(DOCUMENT SEGMENT begins)

PRELIMINARY STATEMENTS
A. The Borrower, the Guarantor, the Lenders and the Administrative Agent entered into an Amended and Restated Credit Agreement dated as of March 15, 2016, as amended (the “Credit Agreement”). All capitalized terms used herein without definition shall have the same meanings herein as such terms have in the Credit Agreement.
B. The Borrower has requested that the Lenders make certain amendments to the Credit Agreement, and the Lenders are willing to do so under the terms and conditions set forth in this Amendment.
NOW, THEREFORE, for good and valuable consideration, the receipt and sufficiency of which is hereby acknowledged, the parties hereto agree as follows:
SECTION 1. AMENDMENT.
Subject to the satisfaction of the conditions precedent set forth in Section 2 below, the Credit Agreement shall be and hereby is amended to incorporate the changes reflected on Exhibit A hereto.
SECTION 2. CONDITIONS.
2.1. Conditions Precedent. The effectiveness of this Amendment is subject to the satisfaction of all of the following conditions precedent:
(a). Receipt by the Administrative Agent this Amendment duly executed by the Borrower, the Guarantor, and the Lenders;
(b) if requested by any Lender, receipt by the Administrative Agent of Notes for such Lender duly executed by the Borrower dated the date hereof and otherwise in compliance with the provisions of Section 1.8 of the Credit Agreement;
(c) receipt by the Administrative Agent of evidence satisfactory to it that Borrower has received at least $30,000,000 in Holdings Subordinated Debt together with a subordination agreement relating to the Holdings Subordinated Debt duly executed by the Guarantor in form and substance acceptable to the Administrative Agent;
(d) receipt by the Administrative Agent of resolutions of the Borrower’s Board of Directors (or similar governing body) authorizing the execution, delivery and performance of this Amendment and the consummation of the transactions contemplated hereby, together with specimen signatures of the persons authorized to execute such documents on the behalf, all certified in each instance by its Secretary or Assistant Secretary;
(e) receipt by the Administrative Agent of copies of the certificates of good standing for the Borrower and the Guarantor (dated no earlier than 30 days prior to the date hereof) from the office of the secretary of the state of its incorporation or organization and of each state in which it is qualified to do business as a foreign corporation or organization;
(f) receipt by the Administrative Agent of financing statement, tax, and judgment lien search results against the Property of the Borrower and the Guarantor evidencing the absence of Liens on its Property except as permitted by the Credit Agreement;
(g) receipt by the Administrative Agent of the favorable written opinion of counsel to the Borrower and the Guarantor, in form and substance satisfactory to the Administrative Agent;
(h) no material adverse change in the business, condition (financial or otherwise), operations, performance, or Properties of the Borrower or the Guarantor shall have occurred since September 30, 2016;
(i) receipt by the Administrative Agent of an upfront fee, for the ratable benefit of the Lenders, equal to .125% of the Commitments after giving effect to this Amendment; and
(j) receipt by the Administrative Agent of such other agreements, instruments, documents, certificates, and opinions as the Administrative Agent may reasonably request.

(DOCUMENT SEGMENT ends)

WHAT YOU SHOULD DO
Decide whether each statement below agrees with the credit agreement amendment. For each one, reply yes or no and quote the words of the amendment that settle it.
1. The Lenders asked the Borrower to make certain amendments to the Credit Agreement.
2. The certificates of good standing may be dated 45 days prior to the date of the amendment.
3. The upfront fee is for the ratable benefit of the Lenders.

(EXERCISE DATA begins)

DFT results

orthorhombic LaCrO3 by r²SCAN → density 6.76 g/cm³, energy above competing phases -128 meV/atom, cohesive energy 6.37 eV/atom; vs lab value: density 6.773 g/cm³ (perovskite, from unit-cell volume)
beta-SiB3 (1 0 1) by r²SCAN → surface energy 2.21 J/m2
Rb3Ag3Bi2 in R-3m by HSE06 → computed least direct gap 1.80 eV
Co5SiB2 in I4/mcm, (103) surface by r²SCAN → surface energy 2.48 J/m2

First-principles data

crystal & space group & system & functional & remark & mean Fermi speed [10⁵ m/s] \\
\hline
PtTe2 & P-3m1 & on the lattice of VTe2 & PBE+D3(BJ) & doubtful & 6.107 \\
compound & symmetry & case & method & remark & density of electronic states g(E) within roughly 0.2 eV on either side of the Fermi level [states/eV per atom] & electron spin polarization in an energy window around EF [%] & largest atomic spin magnetic moment [μ_B] \\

(EXERCISE DATA ends)

SOLUTION BELOW
1. No: "The Borrower has requested that the Lenders make certain amendments to the Credit Agreement"
2. No: "dated no earlier than 30 days prior to the date hereof"
3. Yes: "an upfront fee, for the ratable benefit of the Lenders"